An affection for free speech is an admirable trait in a journalist or anyone else, but it carries dangers. Follow it blindly in the wrong direction and you look ridiculous and thoughtless. That's what happened recently to Allan Fotheringham, the Maclean's columnist, when he wrote about the late Doug Collins, an old Vancouver colleague who was famous for being offensive.
Collins rejoiced in annoying Jews. Was he therefore an anti-Semite? He said he wasn't, and for all I know his best friends were Jewish. But in print, his approach to the Holocaust was skeptical to the point of derision. He believed the Jews had falsely inflated Holocaust deaths to 6-million; the real number, he insisted, was much lower.
His tone was even more repellent than his assertions. He thought the film Schindler's List was Hollywood propaganda and renamed it Swindler's List. That's the sort of joke anti-Semitic Holocaust deniers adore, as Collins knew. He played to a particularly odious gallery. If he was not a Holocaust denier, he was certainly a Holocaust trivializer.
Collins was a sergeant in the British army who told of surviving 10 escapes or near-escapes from Nazi prisoner-of-war camps. In 1952, he came to Canada and became a journalist. He worked at the Calgary Herald, The Vancouver Sun, CBC television, and several other places. He ended his career writing for a small Vancouver paper, the North Shore News.
That's where he attracted official attention. A bone-headed provincial government had given the British Columbia Human Rights Tribunal the outlandish assignment of judging the work of journalists and, if necessary, fining them for infractions against human rights. This ill-conceived power hasn't been tested under the Charter of Rights and likely won't survive 10 minutes in a real court, but it has lasted long enough to make Collins a martyr -- or as close to a martyr as Canadian bigotry can hope for.
In 1997, the tribunal dismissed one complaint against something Collins wrote about the Jews. But in 1999, after a second complainant cited four of his columns, the tribunal decided that, taken together, they portrayed Jews as selfish, greedy and manipulative. They reinforced negative stereotypes and were "likely to increase the risk to Jewish people of being exposed to hatred or contempt." The tribunal ordered Collins and the North Shore News to pay $2,000 to the complainant, Harry Abrams, an advertising man. That ruling was under appeal when Collins died in October at the age of 81.
What makes the story fascinating is that a famous Canadian journalist has gone far out of his way to make Collins a hero. Mr. Fotheringham wrote one column defending him after the 1999 decision (headed, "A lifelong fight for freedom") and wrote another last month as an obituary tribute ("Death of a true radical"). Both columns exhibited an odd combination of vehemence and evasion.

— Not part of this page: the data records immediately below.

{"compound": "Pd4Au6Po4Te7", "space_group": "P-3m1, No. 164", "method": "r2SCAN, intrinsic part, bands filled at 300 K", "spin Hall conductivity in r2SCAN [ħ/e S/cm]": 924, "spin Hall conductivity in r2SCAN with the spin along its own flow [ħ/e S/cm]": 125}
{"compound": "TlAlTe2", "space_group": "I4/mcm", "system": "(110) surface", "method": "r2SCAN+rVV10", "remark": "may be polar", "surface energy [J/m²]": 0.6}
{"compound": "Sc6SbS4", "space_group": "Cmcm", "method": "r2SCAN, with independent particles", "film's extinction coefficient k at 365 nm": 1.33, "film's refractive index n at 365 nm": 2.02}
{"compound": "germanium disulphide (GeS2)", "space_group": "P42/nmc, No. 137", "method": "a fit to the RPA's screening (on r2SCAN's bands)", "inverse range of the screening [Å⁻¹]": 1.26}
{"compound": "CaBi3Ge3As5O24", "space_group": "P3, No. 143", "method": "DFT (r2SCAN)", "shear modulus [GPa]": 74, "Young's modulus [GPa]": 191}
{"compound": "La3CuO6(110) slab", "space_group": "P2/m, No. 10", "method": "r2SCAN+U+rVV10", "ionization potential [eV]": 5.5}
{"compound": "Li3GaGe2", "space_group": "Cmcm", "system": "(010) surface", "method": "r2SCAN+rVV10", "work function [eV]": 3.0}
{"compound": "Al2TeO6(11-20) slab", "space_group": "P-31m, No. 162", "method": "DFT (r2SCAN)", "surface energy [J/m²]": 1.6}
{"compound": "CaLaY2", "space_group": "R-3m, No. 166", "method": "DFT (r2SCAN)", "remark": "the magnetic order is undecided", "net moment [μB per atom]": 0.1}
{"compound": "Lu2Sc4SiS5(131) slab", "space_group": "C2/m, No. 12", "method": "DFT (r2SCAN)", "work function [eV]": 2.9}
{"compound": "cubic barium metastannate", "method": "hybrid DFT (HSE06)", "energy of formation [eV per atom]": -2.3}
{"compound": "Y5Sn2Se5", "space_group": "I4/mmm, No. 139", "method": "DFT (r2SCAN)", "volume [Å³ per atom]": 25}
{"compound": "Li4La3Pt4(121) slab", "space_group": "Immm, No. 71", "method": "DFT (r2SCAN)", "work function [eV]": 3.1}
{"compound": "Fe2CrTi2O8", "space_group": "Pc, No. 7", "method": "r2SCAN+U", "remark": "the magnetic order is undecided", "largest atomic moment [μB]": 3.92, "magnetisation [T]": 0.26, "lead of parallel spins over the best other order [meV per magnetic atom]": -64}
{"compound": "NaVCl6(101) slab", "space_group": "C2/c, No. 15", "method": "r2SCAN+rVV10", "remark": "perhaps lowered by a distortion", "surface energy [J/m²]": 0.2}
{"compound": "Cs2ZnSnTe4", "space_group": "I-42m", "system": "temperature: 300, mass of: Cs, mass: 204.4", "method": "Boltzmann equation in r2SCAN+rVV10, with Cs's mass set to 204.4", "mean lattice thermal conductivity at 300 K by the Boltzmann equation in r2SCAN, with one element's mass changed [W/(m K)]": 1.07, "lattice thermal conductivity in its best direction at 300 K by the Boltzmann equation in r2SCAN, with one element's mass changed [W/(m K)]": 1.84, "lattice thermal conductivity in its worst direction at 300 K by the Boltzmann equation in r2SCAN, with one element's mass changed [W/(m K)]": 0.69, "ratio of the best direction's lattice thermal conductivity to the worst's at 300 K by the Boltzmann equation in r2SCAN, with one element's mass changed": 2.68, "mean lattice thermal conductivity with one isotope of each element at 300 K by the Boltzmann equation in r2SCAN, with one element's mass changed [W/(m K)]": 1.09, "mean width of the phonons, as a share of their frequency, at 300 K by the Boltzmann equation in r2SCAN, with one element's mass changed [%]": 2.59}
{"compound": "Ag2InAlO4", "space_group": "P-3m1, No. 164", "method": "DFT (r2SCAN)", "lattice thermal conductivity in its best direction at 300 K by the Boltzmann equation in r2SCAN [W/(m K)]": 18.08}
{"compound": "InSCl", "space_group": "Pbca, No. 61", "method": "hybrid DFT (HSE06)", "computed band gap [eV]": 3.6}
{"compound": "YAlS3", "space_group": "Pnma, No. 62", "method": "DFT (r2SCAN)", "energy of formation [eV per atom]": -1.8}
{"compound": "SrLaRu2O6(011) slab", "space_group": "Pmn21, No. 31", "method": "DFT (r2SCAN)", "surface energy [J/m²]": 1.4}
{"compound": "CdZnP4", "space_group": "C2221, No. 20", "method": "HSEsol", "volume [Å³ per atom]": 18}
{"compound": "LiAg2Ge", "space_group": "Fm-3m, No. 225", "method": "DFT (r2SCAN)", "root-mean-square Fermi velocity [10⁵ m/s]": 10.98, "plasma frequency along a [eV]": 6.81, "plasma frequency along b [eV]": 6.81, "plasma frequency along c [eV]": 6.81}
{"compound": "Cs2InSnF6", "space_group": "Fm-3m, No. 225", "method": "DFT-PBEsol", "bulk modulus [GPa]": 51}
{"compound": "LaCuO3", "space_group": "C2/m", "method": "r2SCAN+U", "remark": "the magnetic order is undecided", "largest atomic moment [μB]": 0.26, "magnetisation [T]": 0.08, "size of the spin polarisation at Fermi level [%]": 74, "lead of parallel spins over the best other order [meV per magnetic atom]": 3}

Mr. Fotheringham said Collins was "the toughest man I ever met" and "a true radical who listened only to his own inner drum." He admired the man's gusto and once got him a job as a columnist on The Vancouver Sun. Mr. Fotheringham was so enraptured by Collins' war record that he told it twice, sometimes in the same words. (May 24, 1999: "At the end, he was imprisoned when the American B-24s rained bombs down on him, aiming at the Ploesti oilfields." Oct. 15, 2001: "At the end of the war, he was in prison in Romania, as American B-24s rained bombs on him, actually aiming at the Ploesti oilfields.")
Mr. Fotheringham wrote at length about Collins the man but avoided discussing his work as a professional. Two full pages about an allegedly admirable journalist did not mention even one good piece of work he did, a curious omission. And since he admired Collins for having the nerve to raise uncomfortable questions about the Holocaust, why didn't Mr. Fotheringham deal with those questions? He could have quoted Collins and identified places where he was right or wrong. Instead, he waffled. He didn't endorse the views Collins expressed, but he didn't reject them either.
How does Mr. Fotheringham feel about Collins' remark (last May) that "groups who claim to speak for Jews are the biggest single threat to free speech in Canada?" Or Collins' claim (last March) that "There were so many Jews in the Clinton administration that the Israeli embassy would know about American policies before most members of the administration?" How seriously does Mr. Fotheringham take Collins' view that David Irving, a famous Holocaust denier, lost his libel action in London last year because "No judge, British or otherwise, was about to take on the world-wide Jewish Establishment." Collins got everything about the Irving case dead wrong. He compared it to "a trial for witchcraft or blasphemy" when actually it was Mr. Irving's own idea: He brought a libel action against a writer who had called him (correctly, as it turned out) a Holocaust denier and an anti-Semite.
That was typical Collins: bombast that made no sense. Over the years I read scores of his articles and never found even one that was of any value. That's why I was astonished when he commanded so much sympathetic attention in Maclean's. Standing up for the legal rights of a journalist like Collins is useful, but praising him seems eccentric, at best.